Over the last year, the number of new hires has been outstripped by the masses who have either given up looking for work or who have not undertaken a consistent job search, say, after graduating from high school or college. Those missing millions are not counted in the official jobless rate; if they were, unemployment today would be 9.8 percent. The rate would be 15.7 percent if it included those who took part-time jobs in lieu of full-time ones.” (“The Economy Slows” New York Times)

So, even the New York Times agrees that unemployment would be nearly 16 percent if the figures were correctly calculated. Those are Depression numbers. 14 million people are out of work and record numbers of people are on food stamps (44 million).
Today’s down-market sent commodities plunging as signs of emerging deflation pushed investors into Treasuries. Gold and silver fell sharply. Troubles in Japan, China and the eurozone have intensified fears of a global slowdown and perhaps another bout of recession. The dollar strengthened for the third straight session, in spite of the Fed’s zero rates and $600 billion bond buying program. Trillions of dollars in monetary and fiscal stimulus have jolted stocks back to life, but debt-deflation dynamics in the broader economy are as strong as ever. Unemployment remains stubbornly high, consumer retrenchment has reduced discretionary spending, and housing continues its inexorable nosedive. The stock market continues to inch higher buoyed by central bank liquidity and margin debt, but investors are increasingly skittish and searching for direction.
The soaring price of gas has shifted consumer spending from retail to energy consumption, the opposite of what the Fed had intended. 
I doubt energy prices can go a whole lot higher without triggering another recession, so it depends on whether the world can scrape up a few more million barrels  of oil to keep growth going without prices rising too much more.

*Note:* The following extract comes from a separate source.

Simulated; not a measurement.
{"formula": "V2Mn3Ge2", "space_group": "R3m", "property": "relaxed structure and formation energy", "method": {"name": "r²SCAN", "program": "dft", "known_error": "On magnetic metals in our tests, it missed measured formation enthalpies by 0.08 eV per atom and volumes by 2% on average. Its competing phases and elements may have used any of our builds. Put on one zero, their energies agreed within 0.13 meV per atom in nine of ten, but about one magnetic run in fifty ended in another state."}, "notes": ["A learned potential took the relaxation's first steps, and DFT finished it. No distortion of lower symmetry was looked for, except any that an order of spins or orbitals brings, so the crystal may be unstable against one.", "The hull is built from a list of measured and predicted phases of these elements, in the same method. Most of those were relaxed by a learned potential and then loosely by DFT, which in a few left the potential's cell as it was.", "In our tests the cohesive energies of 22 transition metals missed by 0.4 eV per atom on average, and a compound carries its elements' errors in proportion.", "The states at the Fermi level are averaged over about 0.1 eV.", "A label such as V1 counts that element's sites, in the structure's order.", "The formation energy is relative to bcc V, antiferromagnetic δ-Mn (lower in r²SCAN than its usual form) and diamond Ge.", "Our list of phases has no other structure of this formula, so none was compared.", "r²SCAN can give a metal moments that are too large, or that the real one lacks, and can choose the wrong order.", "r²SCAN's large moments on Mn made several metals' volumes over 5% too large in our tests."], "structure": {"cell": {"a": 4.209, "c": 20.277}, "sites": [["V", "3a", 0, 0, 0], ["V", "3a", 0, 0, 0.4914], ["Mn", "3a", 0, 0, 0.1238], ["Mn", "3a", 0, 0, 0.6199], ["Mn", "3a", 0, 0, 0.8729], ["Ge", "3a", 0, 0, 0.2547], ["Ge", "3a", 0, 0, 0.7441]], "relaxed_in": "r²SCAN", "before_relaxation": {"source": "a calculated one from the Open Quantum Materials Database", "space_group": "R3m", "cell": {"a": 4.054, "c": 19.428}, "sites": [["V", "3a", 0, 0, 0], ["V", "3a", 0, 0, 0.4886], ["Mn", "3a", 0, 0, 0.124], ["Mn", "3a", 0, 0, 0.6163], ["Mn", "3a", 0, 0, 0.87], ["Ge", "3a", 0, 0, 0.2535], ["Ge", "3a", 0, 0, 0.7402]]}}, "values": {"formation_energy_eV_per_atom": -0.187, "energy_above_hull_meV_per_atom": 84, "cohesive_energy_eV_per_atom": 4.01, "band_gap_eV": 0.0, "states_at_fermi_level_per_eV_per_atom": 0.6, "unenhanced_sommerfeld_coefficient_mJ_per_K2_per_mol_of_atoms": 1.4, "density_g_per_cm3": 6.6, "volume_Å3_per_atom": 14.81, "magnetic_order": "ferrimagnetic", "kind_of_order_is_decided_in_this_method": true, "net_moment_μB_per_formula_unit": 5.86, "dimensions_of_bonding": 3, "is_polar": true, "nearest_neighbours_Å": {"Mn–Ge": 2.51, "V–Mn": 2.51}, "neighbours": {"V1": "5 Mn (1 at 2.51, 1 at 2.58 and 3 at 2.61 Å) and 6 Ge (3 at 2.89 and 3 at 2.91 Å)", "V2": "7 Mn (3 at 2.53, 1 at 2.61 and 3 at 2.62 Å) and 3 Ge at 2.93 Å", "Mn1": "4 V (1 at 2.51 and 3 at 2.53 Å), 4 Ge (3 at 2.61 and 1 at 2.65 Å) and 3 Mn at 2.95 Å", "Mn2": "4 Ge (3 at 2.51 and 1 at 2.52 Å), 4 V at 2.61 Å and 3 Mn at 2.93 Å", "Mn3": "4 V (1 at 2.58 and 3 at 2.62 Å), 4 Ge (1 at 2.61 and 3 at 2.62 Å) and 6 Mn (3 at 2.93 and 3 at 2.95 Å)", "Ge1": "7 Mn (3 at 2.51, 3 at 2.62 and 1 at 2.65 Å) and 3 V at 2.91 Å", "Ge2": "5 Mn (1 at 2.52 and 4 at 2.61 Å) and 6 V (3 at 2.89 and 3 at 2.93 Å)"}, "shortest_distances_of_other_pairs_Å": {"Ge–Ge": 3.99}, "lowest_mixture_of_other_formulas": [{"formula": "Mn5Ge2", "space_group": "Ibam", "share_of_atoms": 0.491, "formation_energy_eV_per_atom": -0.169, "structure_is_from": "the Materials Project"}, {"formula": "V5Ge3", "space_group": "I4/mcm", "share_of_atoms": 0.353, "formation_energy_eV_per_atom": -0.422, "structure_is_from": "the Materials Project"}, {"formula": "V5Mn6Ge", "space_group": "Cmmm", "share_of_atoms": 0.156, "formation_energy_eV_per_atom": -0.252, "structure_is_from": "Alexandria"}], "energy_above_that_mixture_meV_per_atom": 84}, "run_times": {"relaxation_and_ground_state": ["The learned potential PET-OMat, first guess at the structure, which DFT may not use (7 atoms): 14 s on 4 vCPUs (AMD EPYC).", "r²SCAN single point, 5 runs (spin-polarised): from 28 s (7 atoms, 108 k-points) to 4.1 min (14 atoms, 196 k-points, light settings) on 4 vCPUs (AMD EPYC), summing to 11 min.", "r²SCAN relaxation, 4 runs (spin-polarised): from 13 s (7 atoms, 392 k-points, 5 steps) to 36 s (14 atoms, 256 k-points, 9 steps) on 16 vCPUs (AMD EPYC), summing to 98 s.", "r²SCAN single point, 37 runs: from 10 s (7 atoms, 392 k-points, light settings) to 43 s (7 atoms, 392 k-points, spin-polarised, light settings) on 4 vCPUs (AMD EPYC), summing to 16 min.", "r²SCAN single point, 16 runs (14 atoms, 196 k-points, spin-polarised, light settings): 11 to 24 s each on 16 vCPUs (AMD EPYC), summing to 4.7 min.", "r²SCAN single point with band energies (7 atoms, 864 k-points, bands at 213 k-points, spin-polarised): 19 s on 16 vCPUs (AMD EPYC).", "Together these used 3.6 vCPU-hours."]}}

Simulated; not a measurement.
{"formula": "PrNi", "space_group": "Cmcm", "property": "relaxed structure and ground state", "method": {"name": "B3LYP", "program": "our DFT code", "in_general": "The crystal is relaxed with density functional theory in our DFT code, a plane-wave PAW code, using B3LYP, a hybrid functional that was fitted to molecules, with a fifth of exact exchange, with spin. DFT starts from a learned potential's guess (PET-MAD or PET-OMat) where that lies near the starting structure, and from the starting structure too where the guess goes far. A few collinear magnetic orders are tried wherever a moment survives, and the relaxation keeps the starting symmetry unless such an order lowers it. All this is at 0 K, for perfectly ordered crystals, without zero-point energy, spin–orbit coupling, a Hubbard U or long-range dispersion forces. Here r²SCAN relaxes each crystal first and searches its magnetic orders. B3LYP then relaxes it again on a coarser k-mesh, and its energy is corrected to the usual mesh by the change that r²SCAN shows between the two. In HSE06, where we tested it, that leaves an error of about 2 meV per atom in an insulator, and up to 20 in a metal. Where both functionals give a crystal no moments and a gap of over 0.15 eV, and r²SCAN shows that the coarser mesh displaces its structure, that is corrected in the same way.", "caveats": ["Elemental Ni's magnetic order and energy are in doubt, since its d orbitals have several states. In our tests in HSE06, a ferromagnet of lower symmetry lay 0.05 eV per atom below the cubic one that was compared.", "Holding 4f in the core can leave false steps in formation energy against La and Lu, which keep it in the valence. We haven't measured them in B3LYP. A frozen 4f shell overstates the lanthanides' contraction. In our r²SCAN tests against measured cells, insulators' volumes were typically 2% too large with Pr or Nd and 1 to 2% too small with Dy to Tm, against 0.5% too large with Y, La or Lu.", "Our PAW files hold the 4f electrons of Pr in the core, as those of a trivalent ion, so its 4f moments and levels are left out unless a method treats that shell by name."]}, "notes": ["Pr is calculated as trivalent, with its 4f electrons held in the core, so their moment and levels are left out. Its PAW file is pslibrary's, regenerated by Quantum ESPRESSO 7.5's atomic code with an added f projector that was set by agreement with VASP.", "Holding 4f in the core can leave false steps in formation energy against La and Lu, which keep it in the valence. We haven't measured them in B3LYP. A frozen 4f shell overstates the lanthanides' contraction. In our r²SCAN tests against measured cells, insulators' volumes were typically 2% too large with Pr or Nd and 1 to 2% too small with Dy to Tm, against 0.5% too large with Y, La or Lu.", "B3LYP began from r²SCAN's result, and ran on a coarser k-mesh. Its energy is corrected to the usual mesh by the change that r²SCAN shows between the two, which in a metal leaves it uncertain by 5 to 20 meV per atom.", "Elemental Ni's magnetic order and energy are in doubt, since its d orbitals have several states. In our tests in HSE06, a ferromagnet of lower symmetry lay 0.05 eV per atom below the cubic one that was compared."], "structure": {"cell": {"a": 3.851, "b": 10.922, "c": 4.438}, "sites": [["Pr", "4c", 0, 0.1342, 0.25], ["Ni", "4c", 0, 0.4226, 0.25]], "relaxed_in": "B3LYP", "starting_structure": "a measured one from the Crystallography Open Database", "before_relaxation": {"space_group": "Cmcm", "cell": {"a": 3.831, "b": 10.543, "c": 4.369}, "sites": [["Pr", "4c", 0, 0.1382, 0.25], ["Ni", "4c", 0, 0.4276, 0.25]]}}, "values": {"volume_Å3_per_atom": 23.33, "density_g_per_cm3": 7.1, "formation_energy_eV_per_atom": -0.423, "band_gap_eV": 0.0, "magnetic_order_without_4f_moments": "none"}, "measured": ["Measured at an unlisted temperature: a = 3.831 Å, b = 10.543 Å and c = 4.369 Å (Physical Review B 68, 134452, 2003; COD 1534001). The relaxed volume is 5.8% larger. In the measured cell, the relaxed fractional coordinates put every atom within 0.06 Å of its measured place."], "notes_on_the_results": {"notes": ["Relaxed PrNi: space group Cmcm, 4 atoms in the primitive cell, 23.33 Å³ per atom, 7.10 g/cm³", "Neighbours: Pr has 7 Ni (4 at 3.00, 2 at 3.01 and 1 at 3.15 Å) and 8 Pr (2 at 3.68, 2 at 3.85 and 4 at 3.88 Å). Ni has 2 Ni at 2.79 Å and 7 Pr (4 at 3.00, 2 at 3.01 and 1 at 3.15 Å).", "Formation energy: −0.423 eV per atom, from double hcp Pr (space group P6_3/mmc) and ferromagnetic fcc Ni (space group Fm-3m).", "Magnetism: no moments. Pr's 4f moment is left out, since its 4f electrons are held in the core. No lower state with moments came from a search in r²SCAN, or from a start with high spins in B3LYP.", "r²SCAN had relaxed the crystal to 22.26 Å³ per atom.", "Band gap (B3LYP): none, so it is a metal."]}, "run_times": {"this_calculation": ["Our DFT code, r²SCAN single point, 13 runs: from 5 s (4 atoms, 288 k-points) to 25 s (8 atoms, 192 k-points, spin-polarised, light settings) on 4 vCPUs (AMD EPYC), summing to 2.9 min.", "Our DFT code, r²SCAN relaxation (4 atoms, 480 k-points, 7 steps): 16 s on 4 vCPUs (AMD EPYC).", "Our DFT code, r²SCAN relaxation (4 atoms, 2,352 k-points, 7 steps): 21 s on 16 vCPUs (AMD EPYC).", "Our DFT code, B3LYP single point, 3 runs (4 atoms, 288 k-points): from 47 s to 2.1 min (spin-polarised) on 16 vCPUs (AMD EPYC), summing to 5.0 min.", "Our DFT code, B3LYP relaxation (4 atoms, 288 k-points, 7 steps): 6.0 min on 16 vCPUs (Intel Xeon).", "Together these used 3.2 vCPU-hours."]}}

Everyone should be watching oil production statistics closely…
…We are in an era where the availability of natural resources is not sufficient to support the wealth levels that the developed world has grown accustomed to, along with the speed of growth with which the developing world is trying to approach those same levels….. the global economy keeps trying to grow in a way that is inconsistent with the resource constraints, and then some part of the system tears and gives way….
I would argue that this data is at least consistent with the narrative that, in the post 1973 era, energy is consistently in somewhat problematic supply, and you can think of many of the recessions as showing a pattern in which energy prices are rising as the world overshoots what can currently be supplied, or what can currently be supplied drops as a result of geopolitical events, and energy prices rise until some pre-existing weakness in the global economic fabric tears in the course of a recession, and prices fall back again…........if they ever do.